I’m a postdoctoral researcher in gravitational wave (GW) astrophysics, currently based at IFAE, in Barcelona. My work is at the intersection of instrumentation and data analysis in GW experiments, being my three main lines of research the understanding and mitigation of scattered light (SL) in GW detectors, exploring the potential existence of primordial black holes (PBHs) and developing new machine learning (ML) tools to analyze the gathered data.

While my main research area is physics, I also majored in Economics and I obtained a master’s degree in financial risk management, so I have been able to teach in two business schools about data science, coding and quantitative finance. This crossover among various disciplines allows me to have a breadth of knowledge across these two very different areas and be involve in teaching, something that I truly love. I believe that meaningful progress often happens at the edge of fields, where different ways of thinking can collide.

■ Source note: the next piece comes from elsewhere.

Neural-network predictions for materials that may not exist (not calculations)

We ran ML-r2SCAN+rVV10 with HSE06 band edges on the In (101)/Ga4GeO8 (001) contact (remark: this method failed a lab check) and found that its n-type barrier height is 0.46 eV. When Ga10GeO19PtSr (P4/nmm) is calculated with ML-r2SCAN and HSE06, the ε_∞ is 3.63.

I completed my PhD in Physics at UAB and IFAE in 2025. As part of my thesis, I worked on the simulation of SL and the impact of this noise in GW detectors, the development of a new pipeline to search for PBHs using continuous gravitational waves, another one to search for sub-solar mass events in asymmetric binaries using ML tools and making a population analysis of the detected events by the LIGO-Virgo-KAGRA experiments.

Beyond research, I enjoy reading (I am a huge fan of Brandon Sanderson), playing the piano, hiking with my dogs, traveling, learning new languages, cooking (or well, eating), but above all, spending time with friends and family, to evade myself from science.